▸ YOUR ASSIGNMENT: Beginning with the first line, please repeat the entries exactly and end on the line that contains "crystal, space group, system, functional, result, measured".

Stored data entries:
Simulation summary

Y2Si3N4O3 [P-421m], (100) surface, 7.6 Å film
functional: LAK
remark: doubtful: it includes the strain energy of another functional's geometry
surface energy: 2.70 J m-2

(100) beta-antimony tetroxide surface, 8.7 Å thick layer
functional: r2SCAN meta-GGA
surface energy: 1.31 J m-2

(11-20) KNaGe<sub>7</sub> surface [P3m1, #156], 12.6 Å thick layer
functional: r2SCAN meta-GGA
remark: doubtful: it includes the strain energy of another functional's geometry
surface energy: 0.20 J m-2

KH [Fm-3m], (110) surface, 11.9 Å film
functional: LAK
remark: doubtful: it includes the strain energy of another functional's geometry
surface energy: 0.38 J m-2

CdZnSeTe [P3m1], (11-20) surface, 8.7 Å film
functional: PBE+D3(BJ)
remark: doubtful: it includes the strain energy of another functional's geometry
surface energy: 0.27 J m-2

AlNbN2 [R-3m], (11-20) surface, 5.7 Å film
functional: DFT-LDA
surface energy: 3.23 J m-2

(010) NaAgCo<sub>2</sub>O<sub>4</sub> surface [C2/m, #12], 5.7 Å thick layer
functional: GGA-PBE
remark: doubtful: the cell isn't fully relaxed
surface energy: 1.31 J m-2

(100) BaSrSi<sub>4</sub> surface [I-4m2, #119], 9.0 Å thick layer
functional: PET-OMAD-S (machine-learned potential)
surface energy: 0.73 J m-2

SnO2 [P3221], (0001) surface, 12.8 Å film
functional: PET-OMat-S+D3(BJ) (machine-learned potential)
surface energy: 0.67 J m-2

CO<sub>2</sub> (carbon dioxide) [P3<sub>2</sub>21, #154], (0001) face, 4.6 Å thick layer
functional: GGA-PBE
remark: doubtful: it includes the strain energy of another functional's geometry
surface energy: -1.17 J m-2

(110) KTlI<sub>2</sub> surface [P4/mmm, #123], 15.3 Å thick layer
functional: GGA-PBE
surface energy: 0.10 J m-2

(100) alpha-zirconium monosilicide surface, 10.4 Å thick layer
functional: MACE-MPA-0 (machine-learned potential)
surface energy: 2.20 J m-2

DFT results

crystal, space group, system, functional, result, measured
M-yttrium tantalate, C2/c, -, DFT-HSE06, length of lattice vector a 6.964 Å; b 10.95 Å; lattice parameter c 5.048 Å, "b = 10.931 Å (powder X-ray diffraction, on the paper's own axes)"
Sn2Pb6Se7Te, Pm, -, DFT-r2SCAN, length of lattice vector a 10.71 Å; b 4.371 Å; lattice parameter c 10.82 Å, -
Al3Sc3N2O6, C2/m, -, DFT-HSE06, length of lattice vector a 10.25 Å; b 5.924 Å; lattice parameter c 6.000 Å, -
HfGeS, P4/nmm, -, DFT-PBEsol, length of lattice vector a 3.585 Å; lattice parameter c 7.900 Å; ρ_calc 9.264 g/cc; mean nearest-neighbour (NN) spacing 2.624 Å; minimum distance between any two atoms 2.535 Å, "a = 3.61, c = 7.94 Å, density = 9.09 g/cm³ (tetragonal, X-ray density)"
Pd2V3, I4/mmm, "Ta_V center (13-fold site), 1-in-15 replacement", DFT-r2SCAN, "length of lattice vector a 3.002 Å; lattice parameter c 15.66 Å; doped-site bond distance d_avg, averaged over the 13 nearest neighbours 2.788 Å; atomic volume change ΔΩ/Ω_0 1.521 %", -
gallium(II) sulfide, C2/m, -, r2SCAN+D3(BJ), length of lattice vector a 16.00 Å; b 3.579 Å; lattice parameter c 9.395 Å; ρ_calc 3.886 g/cc; mean nearest-neighbour (NN) spacing 2.330 Å; β angle of the conventional unit cell 104.1 °, GaS (P63/mmc): density = 3.86 g/cm³ (298 K)
AgRb5O2Te, P4/mmm, "Pb_Ag center, 1-in-4 replacement", DFT-r2SCAN, "length of lattice vector a 5.699 Å; lattice parameter c 9.579 Å; doped-site bond distance d_avg, averaged over the 2 nearest neighbours 2.141 Å; atomic volume change ΔΩ/Ω_0 1.263 %", -
ZnPdTi2, F-43m, "Sc_Ti center (next to 4 Pd and 4 Ti), 1-in-16 replacement", DFT-r2SCAN, "length of lattice vector a 6.280 Å; doped-site bond distance d_avg, averaged over the 8 nearest neighbours 2.757 Å; atomic volume change ΔΩ/Ω_0 0.844 %", -
Ti2In, I4/mmm, -, DFT-PBEsol, length of lattice vector a 3.308 Å; lattice parameter c 9.819 Å, -
Zn2HgCd3S6, P3m1, -, DFT-r2SCAN, length of lattice vector a 4.031 Å; lattice parameter c 20.00 Å, -
Zn5Cu4Rh, P4/mmm, -, DFT-r2SCAN, length of lattice vector a 2.972 Å; lattice parameter c 14.29 Å; ρ_calc 8.998 g/cc; mean nearest-neighbour (NN) spacing 2.535 Å; minimum distance between any two atoms 2.523 Å, -
Mg2Si2PAs3, C2, "Se_P center, 1-in-4 replacement", DFT-r2SCAN, "length of lattice vector a 12.28 Å; b 5.835 Å; lattice parameter c 5.886 Å; doped-site bond distance d_avg, averaged over the 4 nearest neighbours 2.568 Å; atomic volume change ΔΩ/Ω_0 1.165 %", -
Ag3PS4, Pmn21, "Co substituting for P, 1 in 4", DFT-r2SCAN, "length of lattice vector a 7.681 Å; b 6.832 Å; lattice parameter c 6.531 Å; doped-site bond distance d_avg, averaged over the 4 nearest neighbours 2.087 Å; atomic volume change ΔΩ/Ω_0 -0.209 %", -
Bi3IrO7, Cmcm, "S_O center (site 2 of 4), 1-in-28 replacement", DFT-r2SCAN, "length of lattice vector a 7.649 Å; b 10.80 Å; lattice parameter c 7.642 Å; doped-site bond distance d_avg, averaged over the 2 nearest neighbours 2.162 Å; atomic volume change ΔΩ/Ω_0 2.592 %", -
barium zirconate, I4/mcm, "Cr_Zr center, 1-in-8 replacement", DFT-PBEsol, "length of lattice vector a 5.860 Å; lattice parameter c 8.295 Å; doped-site bond distance d_avg, averaged over the 6 nearest neighbours 1.968 Å; atomic volume change ΔΩ/Ω_0 -2.252 %", -
Hf2Se3Te, P3m1, -, r2SCAN+D3(BJ), length of lattice vector a 3.800 Å; lattice parameter c 25.49 Å, -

DFT results

When rhombohedral Y₂SbS (No. 166) is calculated with r²SCAN+rVV10, the average Bader volume of Y is 16.1 Å³, the average Bader volume of Sb is 39.0 Å³ and the average Bader volume of S is 29.0 Å³.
DFT results

When Cu2MgO4 (space group Fd-3m) (bands: r2scan) is calculated with r2SCAN, the bandwidth W of the frontier d manifold is 1.36 eV, the largest hopping integral in the frontier d bands is 0.110 eV and the frontier d-level spread is 0.00 eV.
We ran r²SCAN+U on PrCuO3 (space group R-3c) (remark: 4f moments left out) and found that its total magnetic moment per atom is 0.0 μB/atom.
When WIr3Si4 (space group Cm) is calculated with r2SCAN, the total magnetic moment per atom is 0.0 μB/atom.
We ran r²SCAN+rVV10 on VTeF (space group P4₂/mmc) and found that its ρ_calc is 5.53 g/cc, its energy above the lowest-energy combination of other phases is 106 meV/atom, its cohesive energy Ec is 4.47 eV atom⁻¹ and its density of states at the Fermi level is 0.64 per eV per atom.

Compound, Space group, System, Theory, Remark, Atomic volume [A^3/atom], lab value
BiScO3 (bismuth scandate), No. 140, -, MACE-MPA-0 (machine-learned potential), -, 13.4, BiScO3 (C2): volume = 13.73 Å³/atom (diffraction)
InGa2N3, No. 20, -, PBEsol, -, 12.6, -
InGaAl2O6, R3, -, SevenNet-0 (machine-learned potential), -, 10.1, -
CeIr3B2, No. 191, -, MACE-MPA-0 (machine-learned potential), -, 13.7, volume = 13.48 Å³/atom (diffraction)
Sr3HfTi2O9, No. 123, under an applied pressure of 2.5 GPa, MACE-MPA-0 (machine-learned potential), -, 12.8, -
Zr2Ag, I4/mmm, -, CHGNet 0.3.0 (machine-learned potential), doubtful: it relaxed to a cell whose proportions differ from the given one's by over 8%, 21.2, volume = 21.08 Å³/atom (diffraction)
TaN, P-62m, -, PBEsol, -, 11.2, volume = 11.34 Å³/atom (diffraction)
TiGa2, P6/mmm, -, PBEsol, -, 15.3, -
ordered Si0.5Ge0.125Sn0.375, No. 3, -3% (001) biaxial strain, r2SCAN, -, 24.6, -
TiTaN2, No. 164, -, PBE, -, 10.4, -
L12 TiPt3, -, +0.5% (110) biaxial strain, PBEsol, -, 14.9, unstrained TiPt3 (Pm-3m): volume = 14.80 Å³/atom (diffraction)
Hf4WSi5, No. 166, under an applied pressure of 3 GPa, r2SCAN, -, 17.9, -
Ti2MoNbRu4, No. 47, -1.2% (100) biaxial strain, PBE, -, 14.8, -
B2 RhAl, Pm-3m, -, r2SCAN, -, 13.2, -
ordered HgSe0.2Te0.8, No. 160, -, MACE-MPA-0 (machine-learned potential), -, 35.9, -
CuPt-ordered Ga2PAs, R3m, -, PET-OMat-S (machine-learned potential), -, 22.3, -
Co3Ge2S2, No. 166, +1.2% [0001] uniaxial strain, PET-OMat-S (machine-learned potential), -, 14.0, -
ordered Mg0.5Zn0.5Te, No. 115, -, MACE-MPA-0+D3(BJ) (machine-learned potential), -, 30.9, -
hexagonal zinc telluride, No. 186, -, Stillinger-Weber (force field), -, 28.4, volume = 27.59 Å³/atom (diffraction)
ordered Zr0.75Ti0.25N, No. 166, -, LDA, -, 11.0, -
Mg2CdZn3Se6, No. 156, -0.5% (11-20) biaxial strain, CHGNet 0.3.0+D3(BJ) (machine-learned potential), -, 24.6, -
EuPd2C2, No. 70, -, PBE+U, -, 15.2, -
SrCu2As2, No. 164, -, PBEsol, -, 20.1, -
wurtzite zinc sulfide, No. 186, +2% (0001) biaxial strain, Stillinger-Weber (force field), -, 20.1, unstrained ZnS (P63mc): volume = 19.81 Å³/atom (diffraction)
Pd2B, I4/mcm, -, PBEsol, -, 11.5, Pd2B (Pnnm): volume = 12.47 Å³/atom (diffraction)
Ga3Al2N2Sb3, Cm, -, PBEsol, -, 19.8, -
Fe (iron), No. 225, -, PET-MAD-S 1.6 (machine-learned potential), -, 9.8, volume = 11.58 Å³/atom (diffraction)
ScCu2, No. 139, -, PBEsol, -, 14.6, -
CoNi3B2, No. 42, +0.75% (001) biaxial strain, SevenNet-l3i5 (machine-learned potential), -, 8.8, -
monoclinic aluminum niobate, -, -, PET-OMAD-S (machine-learned potential), -, 11.8, -
rutile germanium dioxide, -, -, r2SCAN, -, 9.3, volume = 9.26 Å³/atom (diffraction)
Zr6MnTe2, P-62m, -, LDA, -, 20.1, -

DFT results

* tetragonal As1 S3 Y4 in I4/mmm, at the lattice parameters of Y<sub>4</sub>SbS<sub>3</sub>: HSE12s calculated electronic band gap 0.0 eV
* hexagonal Dy2 Ni2 Te1 in P-6m2: HSE06 calculated electronic band gap 0.0 eV
* tetragonal Mg6 N1 Zn2 in P4/mmm: r2SCAN calculated electronic band gap 0.0 eV
* monoclinic As1 Cu3 Se2 Te2 in C2, [001] axis strained uniaxially by +2%: LDA calculated electronic band gap 0.0 eV
* Zr3S3Se2Te in P3m1, -2.4% biaxial strain in the (0001) plane: r²SCAN+D3(BJ)+SOC calculated electronic band gap 0.0 eV
* trigonal Al1 Ga1 P3 Tl1 in P3m1: HSE06 calculated electronic band gap 1.3 eV
* monoclinic ordered GaSb<sub>0.25</sub>As<sub>0.75</sub> in Cm: HSE06 calculated electronic band gap 0.5 eV [observed: GaSb0.25As0.75 (alloy, F-43m): band gap = 1.08 eV (film, 300 K, photoemission)]
* monoclinic Al1 B2 N3 in Cm, at p = 16 GPa: DD-r²SCANH calculated electronic band gap 4.6 eV
* paramontroseite VO<sub>2</sub> in Pnma, (001) plane strained biaxially by -2%: optPBE-vdW calculated electronic band gap 0.0 eV [observed: unstrained VO2 (P21/c): band gap = 0.6 eV (298 K)]
* tetragonal Ag1 As2 In3 S2 in P-4m2, at p = 4.5 GPa: HSE06 calculated electronic band gap 0.9 eV
* orthorhombic Al5 Ir1 in Pmmm, (010) plane strained biaxially by +0.8%: HSE06 calculated electronic band gap 0.0 eV
* Mg4Hg2Se4TeS in Cm: HSE06 calculated electronic band gap 1.4 eV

▸ RESPONSE BOX:
Simulation summary

Y2Si3N4O3 [P-421m], (100) surface, 7.6 Å film
functional: LAK
remark: doubtful: it includes the strain energy of another functional's geometry
surface energy: 2.70 J m-2

(100) beta-antimony tetroxide surface, 8.7 Å thick layer
functional: r2SCAN meta-GGA
surface energy: 1.31 J m-2

(11-20) KNaGe<sub>7</sub> surface [P3m1, #156], 12.6 Å thick layer
functional: r2SCAN meta-GGA
remark: doubtful: it includes the strain energy of another functional's geometry
surface energy: 0.20 J m-2

KH [Fm-3m], (110) surface, 11.9 Å film
functional: LAK
remark: doubtful: it includes the strain energy of another functional's geometry
surface energy: 0.38 J m-2

CdZnSeTe [P3m1], (11-20) surface, 8.7 Å film
functional: PBE+D3(BJ)
remark: doubtful: it includes the strain energy of another functional's geometry
surface energy: 0.27 J m-2

AlNbN2 [R-3m], (11-20) surface, 5.7 Å film
functional: DFT-LDA
surface energy: 3.23 J m-2

(010) NaAgCo<sub>2</sub>O<sub>4</sub> surface [C2/m, #12], 5.7 Å thick layer
functional: GGA-PBE
remark: doubtful: the cell isn't fully relaxed
surface energy: 1.31 J m-2

(100) BaSrSi<sub>4</sub> surface [I-4m2, #119], 9.0 Å thick layer
functional: PET-OMAD-S (machine-learned potential)
surface energy: 0.73 J m-2

SnO2 [P3221], (0001) surface, 12.8 Å film
functional: PET-OMat-S+D3(BJ) (machine-learned potential)
surface energy: 0.67 J m-2

CO<sub>2</sub> (carbon dioxide) [P3<sub>2</sub>21, #154], (0001) face, 4.6 Å thick layer
functional: GGA-PBE
remark: doubtful: it includes the strain energy of another functional's geometry
surface energy: -1.17 J m-2

(110) KTlI<sub>2</sub> surface [P4/mmm, #123], 15.3 Å thick layer
functional: GGA-PBE
surface energy: 0.10 J m-2

(100) alpha-zirconium monosilicide surface, 10.4 Å thick layer
functional: MACE-MPA-0 (machine-learned potential)
surface energy: 2.20 J m-2

DFT results

crystal, space group, system, functional, result, measured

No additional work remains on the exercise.